WYTHE COUNTY, Va., May 9, 2012 — Maurice Sendak, the author of the best-selling children’s book “Where the Wild Things Are,” has died at age 83. His long-time editor, Michael di Capua, told the author died in Danbury, Connecticut, after complications from a recent stroke.
Maurice Bernard Sendak was born in Brooklyn on June 10, 1928. His father, Philip, was a dressmaker in the garment district of Manhattan, and Sendak endured a seemingly endless parade of childhood illnesses and was considered a frail child. He grew up lower class, Jewish, and gay, so it is small wonder he would create a different take on life through the eyes of children.
While still in high school he worked part time for All-American Comics, filling in backgrounds for book versions of the “Mutt and Jeff” comic strip. At age 20 he took a job at F.A.O. Schwarz, building window displays, but more importantly it got him an introduction to Ursula Nordstrom, the editor of children’s books at Harper & Row.

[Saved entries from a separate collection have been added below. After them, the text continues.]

SiMe3(NHSiMe3) adsorbed on bare Ge(100), with buckled dimers (p(2×2)) (coverage 0.78 per nm², intact) was studied in r2SCAN+rVV10, where its shortest N(adsorbate)-Ge(surface) bond length equals 2.22 Å, its maximum change in Si–N bond length upon adsorption equals 0.098 Å, its maximum change in Si–C bond length upon adsorption equals -0.026 Å and its maximum change in N–H bond length upon adsorption equals 0.017 Å.
Within r2SCAN with a full core hole, an O atom (neighbours Ga at 1.87 Å (which has 5 O), In at 2.05 Å (5 O), In at 2.14 Å (6 O); 1.94 Å from the defect) at an O vacancy (charge +2; the missing O was bonded to 3 In; nearest metals In at 2.3 Å, In at 2.5 Å, In at 2.7 Å, In at 3.2 Å and Ga at 3.5 Å) in non-crystalline InGaZnO4 formed by cooling at 270 kelvin per picosecond (1 eV broadening, energy scale calibrated to ZnO's measured peak) (remark: not checked against measurements; a learned potential made the glass) is found to have an O K-edge σ_abs at peak 1 of 4 of 0.83 Mb, an absolute height of the 2nd of 4 peaks in the oxygen K-edge absorption spectrum of 0.69 Mb, an O K-edge XANES peak cross-section (peak 3 of 4) of 0.93 Mb and an O K-edge XAS intensity at the top of peak 4 of 4 (as a cross section) of 0.38 Mb.
Within r2SCAN-D4//ωB97X-D3(BJ), the gas-phase dissociation BCl2(dmp) → BCl(dmp) + Cl (dmp: 3-dimethylaminopropyl) (remark: not checked against measurements) is found to have a bond dissociation energy (BDE) at 0 K of 4.88 eV.
Within rev-vdW-DF2, the reaction CCH2CH2CCCH2CHC* + O* → CCH2CH2CCCHCHC* + OH* on Ir(111) (remark: a much lower path may exist) is found to have a C–H distance in the transition state, breaking bond of 1.32 Å, a TS H···O distance (bond formation) of 1.27 Å, an abs(ν_imag) at the TS, rigid slab of 1250 cm-1, a Q_ads^TS (Bader, net) of -1.26 e and a ΔZPE‡ (forward) of -0.16 eV.
Within rev-vdW-DF2, the dissociation of AlH(hfac)* into AlH* and hfac* on Ru(0001) (hfac: hexafluoroacetylacetonate) (remark: this method puts whole depositions too far uphill) is found to have a reaction energy E_rxn, non-interacting separate adsorbates of 1.00 eV.
The etch step CF3I(g) → CF3 (on 1 O and 1 Ti) + I (on 1 Ti) (CF3I breaking its C-I bond) on clean TiO2-terminated (001) surface of tetragonal SrTiO3 (1.21 nm² cell) was studied in r2SCAN+rVV10, where its ZPE correction to Ea (from the adsorbed state) equals -0.04 eV, its change in zero-point energy from the separated reactants to the transition state equals -0.02 eV, its zero-point energy correction to the pre-reaction adsorption energy equals 0.02 eV and its ZPVE correction to ΔE_rxn (product relative to separated reactants) equals 0.07 eV.
An O atom (bonded to 3 In; to 4 In without the defect; 3.70 Å from the defect) at an O vacancy (charge +2; the missing O was bonded to 4 In; nearest metals In at 2.0 Å, In at 2.1 Å, In at 2.3 Å, In at 2.6 Å and In at 3.4 Å) in amorphous In-Zn oxide (In:Zn = 2:1) was studied in DFT (r2SCAN) (remark: such values missed their lab check; a learned potential made the glass), where its ¹⁷O C_Q equals 3.13 MHz and its quadrupole asymmetry parameter η equals 0.02.
Within r2SCAN+rVV10, a polar tetragonal (P4mm) PbTiO3(001) slab between the (001) faces of two short-circuited platinum electrodes (16 cation planes thick, ending in TiO2 below and PbO above, fcc Pt strained to fit the film, abrupt single-domain model, polarized toward the top interface, planes counted from the interface that the polarization points away from) (remark: not checked against measurements) is found to have a LDOS at EF (cation plane 7) of 1.5e-06 per eV per cation, a LDOS at EF (cation plane 8) of 1.1e-06 per eV per cation, a LDOS at EF (cation plane 9) of 1.7e-06 per eV per cation, a LDOS at EF (cation plane 10) of 8.7e-06 per eV per cation, a LDOS at EF (cation plane 11) of 2.8e-05 per eV per cation and a LDOS at EF (cation plane 12) of 0.00013 per eV per cation.
A C atom (bonded to 2 H and 2 C; one of 2 alike) of intact adsorbed BuSH on bare RuAl (110) substrate (coverage 1.00 per nm²) was studied in r2SCAN ΔSCF on r2SCAN+rVV10 geometries (remark: not checked against measurements; at best metastable, as a reacted form is lower; the hole is probably overscreened in this small cell; a charge-transfer final state, so the main line may lie higher), where its core-level C 1s binding-energy shift (relative to C bonded to 2 H and 2 C in gaseous BuSH, 1.52 and 1.53 Å from its heavy neighbours, after adding the adsorbate-free surface's work function) equals -0.51 eV and its final-state (screening) part of the C 1s shift (relative to C bonded to 2 H and 2 C in gaseous BuSH, 1.52 and 1.53 Å from its heavy neighbours, after adding the adsorbate-free surface's work function) equals -1.65 eV.
The recoil ejection of Al from the surface of adsorbate-free Al(100) (kick along the outward normal to the Al atom, which has 8 Al-Al bonds to the surface and is outermost, 1.27 nm² cell at 0 K, one trajectory after a recoil of 4.473 eV) was studied in r2SCAN molecular dynamics, where its instantaneous restoring force experienced by Al at time 9.34 fs equals 0.82 eV/Å, its instantaneous restoring force experienced by Al at time 19.43 fs equals 1.04 eV/Å, its instantaneous restoring force experienced by Al at time 28.42 fs equals 1.11 eV/Å, its instantaneous restoring force experienced by Al at time 40.16 fs equals 1.14 eV/Å, its instantaneous restoring force experienced by Al at time 53.35 fs equals 1.12 eV/Å and its instantaneous restoring force experienced by Al at time 65.9 fs equals 1.04 eV/Å.
the SiHI2 adsorbate on the Co/Si-terminated CoSi(100) facet was studied in RPBE//rev-vdW-DF2 (remark: the same calculation in rev-vdW-DF2 missed its lab check), where its formation energy (gas-phase references: HI, SiH4, H2) equals -2.48 eV.
aluminum replacing zirconium paired with a vacancy of oxygen at the 180-degree domain wall on (010) in polar orthorhombic (Pca21) ZrO2 (with the tetragonal pattern reversed and the polar layers in register, which is locally Pbca, charge +1, defect at (0, 0, 0) and (-0.25, -0.25, 0.25) of the non-polar parent's cell, 3-fold O site, one defect per 54 Å² of wall) was studied in HSE06 on r2SCAN+rVV10 geometries (remark: not checked against measurements; uncorrected for its images' field, which can attract the wall), where its binding energy between defect and domain wall, Eb > 0 for attraction equals 0.044 eV and its unsigned energy difference of the defect between the two domains equals 0.000 eV.
Within LAK on r2SCAN geometries, an O atom (bonded to 3 Ga; 3.45 Å from the defect) at an O vacancy (charge +2; the missing O was bonded to 3 Ga; nearest metals Ga at 2.4 Å, Ga at 2.5 Å, Ga at 2.6 Å, Ga at 3.5 Å and Ga at 3.5 Å) in amorphous Ga2O3 (remark: such values missed their lab check; a learned potential made the glass; includes a lasting rearrangement of the glass) is found to have a ¹⁷O C_Q of 5.21 MHz.
SiCl3I* decomposition to SiCl2I* + Cl* on the Si termination of C49-TiSi2(021) in the a < c < b cell setting was studied in harmonic transition-state theory on r2SCAN+rVV10//rev-vdW-DF2 (remark: the same calculation in rev-vdW-DF2 missed its lab check on barriers), where its log₁₀ of the forward rate constant kf (s⁻¹) at 200 °C equals 5.3, its log₁₀ of the forward rate constant kf (s⁻¹) at 300 °C equals 6.6, its log₁₀ of the forward rate constant kf (s⁻¹) at 400 °C equals 7.4 and its log10 γ at 300 °C, γ = reaction probability per gas-surface collision equals -6.8.
The reaction [C2H3O2]* + HfCp(NMe2)3 → NMe2* + [C2H3O2]Hf(C5H5)(NMe2)2 (HfCp(NMe2)3 = (cyclopentadienyl)tris(dimethylamido)hafnium) at a full inhibitor layer of acetic acid (bound by AcOH + OH* → C2H3O2* + H2O; 3.4 per nm²) on amorphous SiO2 with 4.1 OH per nm² (1.45 nm² cell) was studied in rev-vdW-DF2//r2SCAN+rVV10 (remark: not checked against measurements; one patch of a glass that a learned potential made; the separated products may be too high; the slab has a lower form), where its energy of the separated products relative to the separated reactants equals -0.39 eV.
An ordered monolayer of the phosphonic acid C8H19O3P (R-PO(OH)2 → RPO3H* + H*, R = octyl, H* on a surface anion) on bare rutile TiO2(110) (2.61 molecules per nm², 1 per cell) was studied in rev-vdW-DF2 (remark: not checked against measurements; sensitive to the slab's thickness), where its grafting energy per molecule from the vapour onto the ungrafted surface (favourable when negative) equals -3.14 eV and its reaction energy per unit area relative to the uncoated surface and gas-phase molecules (negative = favorable) equals -8.2 eV/nm².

This introduction led to him illustrating many well known children’s books, and eventually the publication of the first book written and illustrated by him, “Kenny’s Window,” published in 1956.
Considered by most to be the most important children’s book artist of the Twentieth Century, he reinvented the genre and firmly established his career when his book “Where the Wild Things Are” was published in 1963.

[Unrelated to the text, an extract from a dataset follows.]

Simulation summary

Task: estimate the r²SCAN result for LaYRh4In2 in P-6m2.
Answer: La 5d partial density of states at the Fermi level per eV per La atom 0.60, La 4f partial density of states at the Fermi level per eV per La atom 0.038, Y 4d partial density of states at the Fermi level per eV per Y atom 0.39, Rh 4d partial density of states at the Fermi level per eV per Rh atom 0.47, In 5s partial density of states at the Fermi level per eV per In atom 0.072 and In 5p partial density of states at the Fermi level per eV per In atom 0.28

Task: estimate the r²SCAN result for NiRu2IrAl4 in R-3m.
Answer: Ni 3d partial density of states at the Fermi level per eV per Ni atom 0.16, Ru 4d partial density of states at the Fermi level per eV per Ru atom 0.29, Ir 5d partial density of states at the Fermi level per eV per Ir atom 0.14 and Al 3p partial density of states at the Fermi level per eV per Al atom 0.076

In 1964 this book was awarded the Caldecott Medal, considered the Pulitzer Prize of children’s book illustration. Sendak wrote 19 books and illustrated many more, including the works of Leo Tolstoy, Herman Melville, William Blake, and Hans Christian Anderson.
Prior to his works, children’s books featured clean-cut heroes and heroines with pure agendas and fairy tale endings. Sendak introduced a world less safe and sure, where the main characters were not always on their best behavior. Often the characters were less than likeable and prone to bad decisions and the trouble that follows them.

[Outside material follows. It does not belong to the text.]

First-principles data

Task: estimate the PET-MAD-S 1.6+D3(BJ) (machine-learned potential) result for Mg2Cl3Br in No. 156.
Answer: ΔH_f -2.14 eV per atom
{"compound": "Ta2MoIr3", "space_group": "Pmc21", "method": "LAK", "remark": "doubtful: it includes the strain energy of another functional's geometry", "E_mix (ref. MoIr and TaIr, both Pmma) [meV per atom]": -32.96}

Teaching proper morals through gently cautionary tales was not his style either. He illustrated a children’s world that more realistically reflected the many recesses of a child’s mind, often drawing criticism for his departure from the more formulaic “They lived happily ever after” endings that dominated children’s books up to that point.
Growing up in the time of the Depression, World War II, and the Holocaust, in which many of his European relatives were lost, Sendak was made aware of the many dangers and vulnerabilities facing children, a fact reflected in his books time and again.
About the time his books became popular, the times they were a- changing. The Sixties and the societal upheaval that came with them forever closed the chapter on white picket fences and “Happily ever after,” a change in society that translated well in his works, and made identifying with his characters easy for the reader. This explains why the generation that was raised on his books are lifelong fans and pass this devotion on to their own children.
Known for his groundbreaking and often haunting illustrations, as well as his less than pearly white plots, it can be said that Sendak took children’s books from infancy, kicking and screaming, into puberty.
Firmly entrenched in the world of children’s literature, his work will be appreciated long past his death.